Sweden’s center-right coalition government is making moves to allow dancing in nightclubs and other venues without first obtaining a permit, according to a Jan. 12 proposal cited by multiple outlets.

The proposal is part of an effort to abolish red tape regulations, reported the Associated Press (AP). The decade-old requirement, which has reportedly been called old-fashioned and moralistic by some Swedish media outlets, enforces dance permits for restaurants and bars.

Applying for a license costs a minimum of 700 Swedish kroner (roughly $67) per establishment, AP reported. As the regulation stands now, owners can lose their liquor and business licenses if police discover the establishment did not have the proper permit to allow dancing.

Under the new proposal, businesses would have to register with police, which can be done verbally and without a fee, according to AP.

“It is not reasonable for the state to regulate people’s dance,” Justice Minister for Sweden Gunnar Strömmer said in a statement, AP reported. “By removing the requirement for a dance permit, we also reduce bureaucracy and costs for entrepreneurs and others who organize dances.”

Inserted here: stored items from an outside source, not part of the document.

an isolated neutral Ge–Ru atom pair (zero of energy at infinitely separated atoms, lowest electronic state obtained) was studied in scalar-relativistic PBE0 (remark: not checked against measurements), where its interaction energy (0.3 Å apart) equals 8831.1 eV, its interaction energy (0.35 Å apart) equals 5909.8 eV, its interaction energy (0.4 Å apart) equals 4101.9 eV, its interaction energy (0.45 Å apart) equals 2963.6 eV, its interaction energy (0.5 Å apart) equals 2145.7 eV and its interaction energy (0.6 Å apart) equals 1124.0 eV.

Within scalar-relativistic ωB97M-V, an isolated neutral Cd–Ba atom pair (zero of energy at infinitely separated atoms, lowest electronic state obtained) (remark: not checked against measurements) is found to have an interaction energy (1.4 Å apart) of 58.19 eV, an interaction energy (1.5 Å apart) of 40.71 eV, an interaction energy (1.6 Å apart) of 28.87 eV, an interaction energy (1.8 Å apart) of 15.07 eV, an interaction energy (2 Å apart) of 8.282 eV and an interaction energy (2.2 Å apart) of 4.797 eV.

Within scalar-relativistic Hartree-Fock, an isolated neutral Tc–Ag atom pair (zero of energy at infinitely separated atoms, lowest electronic state obtained) (remark: not checked against measurements) is found to have an interaction energy (0.35 Å apart) of 8115.7 eV, an interaction energy (0.4 Å apart) of 5566.8 eV, an interaction energy (0.45 Å apart) of 3959.0 eV, an interaction energy (0.5 Å apart) of 2914.0 eV, an interaction energy (0.6 Å apart) of 1672.2 eV and an interaction energy (0.7 Å apart) of 978.1 eV.

an isolated Ne⁰–Ne⁰ atom pair (zero of energy at infinitely separated atoms, lowest electronic state obtained) was studied in scalar-relativistic MP2 (remark: the same calculation in r2SCAN missed its lab check on noble gases' repulsion below 80 eV), where its interaction energy (2.4 Å apart) equals 0.048 eV and its interaction energy (2.6 Å apart) equals 0.015 eV.

Within scalar-relativistic CCSD(T), an isolated neutral Na–Sr atom pair (zero of energy at infinitely separated atoms, lowest electronic state obtained) (remark: not checked against measurements) is found to have an interaction energy (3.5 Å apart) of -0.099 eV.

an isolated pair of neutral Be and Ge atoms (lowest electronic state found, relative to the separate atoms) was studied in scalar-relativistic Hartree-Fock (remark: not checked against measurements), where its interaction energy (0.8 Å apart) equals 64.10 eV, its interaction energy (0.9 Å apart) equals 42.56 eV, its interaction energy (1 Å apart) equals 29.39 eV, its interaction energy (1.1 Å apart) equals 20.55 eV, its interaction energy (1.2 Å apart) equals 14.36 eV and its interaction energy (1.3 Å apart) equals 9.938 eV.

Within scalar-relativistic LDA, an isolated neutral Cl–Mo atom pair (zero of energy at infinitely separated atoms, lowest electronic state obtained) (remark: not checked against measurements) is found to have an interaction energy (1.2 Å apart) of 44.59 eV, an interaction energy (1.3 Å apart) of 27.39 eV, an interaction energy (1.4 Å apart) of 16.32 eV, an interaction energy (1.5 Å apart) of 8.872 eV, an interaction energy (1.6 Å apart) of 3.943 eV and an interaction energy (1.8 Å apart) of -1.748 eV.

an isolated neutral C–Sn atom pair (zero of energy at infinitely separated atoms, lowest electronic state obtained) was studied in scalar-relativistic ωB97M-V (remark: not checked against measurements), where its interaction energy (0.45 Å apart) equals 863.2 eV, its interaction energy (0.5 Å apart) equals 644.2 eV, its interaction energy (0.6 Å apart) equals 362.4 eV, its interaction energy (0.7 Å apart) equals 209.9 eV, its interaction energy (0.8 Å apart) equals 126.2 eV and its interaction energy (0.9 Å apart) equals 78.17 eV.

an isolated neutral V–Zr atom pair (zero of energy at infinitely separated atoms, lowest electronic state obtained) was studied in scalar-relativistic Hartree-Fock (remark: not checked against measurements), where its interaction energy (0.25 Å apart) equals 9571.1 eV, its interaction energy (0.3 Å apart) equals 6355.7 eV, its interaction energy (0.35 Å apart) equals 4286.2 eV, its interaction energy (0.4 Å apart) equals 2955.8 eV, its interaction energy (0.45 Å apart) equals 2121.2 eV and its interaction energy (0.5 Å apart) equals 1562.6 eV.

an isolated neutral He–Ta atom pair (zero of energy at infinitely separated atoms, lowest electronic state obtained) was studied in scalar-relativistic ωB97M-V (remark: not checked against measurements; lacks spin-orbit coupling, which matters here), where its interaction energy (0.6 Å apart) equals 140.7 eV, its interaction energy (0.7 Å apart) equals 84.05 eV, its interaction energy (0.8 Å apart) equals 52.37 eV, its interaction energy (0.9 Å apart) equals 33.41 eV, its interaction energy (1 Å apart) equals 21.38 eV and its interaction energy (1.1 Å apart) equals 13.63 eV.

an isolated neutral Ge–Hf atom pair (zero of energy at infinitely separated atoms, lowest electronic state obtained) was studied in scalar-relativistic r2SCAN (remark: not checked against measurements), where its interaction energy (0.8 Å apart) equals 459.7 eV and its interaction energy (0.9 Å apart) equals 279.0 eV.

Within scalar-relativistic PBE0, an isolated neutral Br–Ag atom pair (zero of energy at infinitely separated atoms, lowest electronic state obtained) (remark: not checked against measurements) is found to have an interaction energy (0.7 Å apart) of 798.8 eV, an interaction energy (0.8 Å apart) of 491.7 eV, an interaction energy (0.9 Å apart) of 300.3 eV, an interaction energy (1 Å apart) of 183.3 eV, an interaction energy (1.1 Å apart) of 113.3 eV and an interaction energy (1.2 Å apart) of 70.99 eV.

The Swedish government voted unanimously to abolish the permits in 2016, but the requirement is still in the books and enforced. Since the early 2000s, legislators from every political party in the country except the Social Democrats have favored doing away with the permits, the outlet reported, citing Swedish broadcaster SVT. (RELATED: Even Beer And Dancing Can’t Make Some Democrats Likeable)

The change is proposed to take effect July 1 but requires parliamentary approval first, according to AP.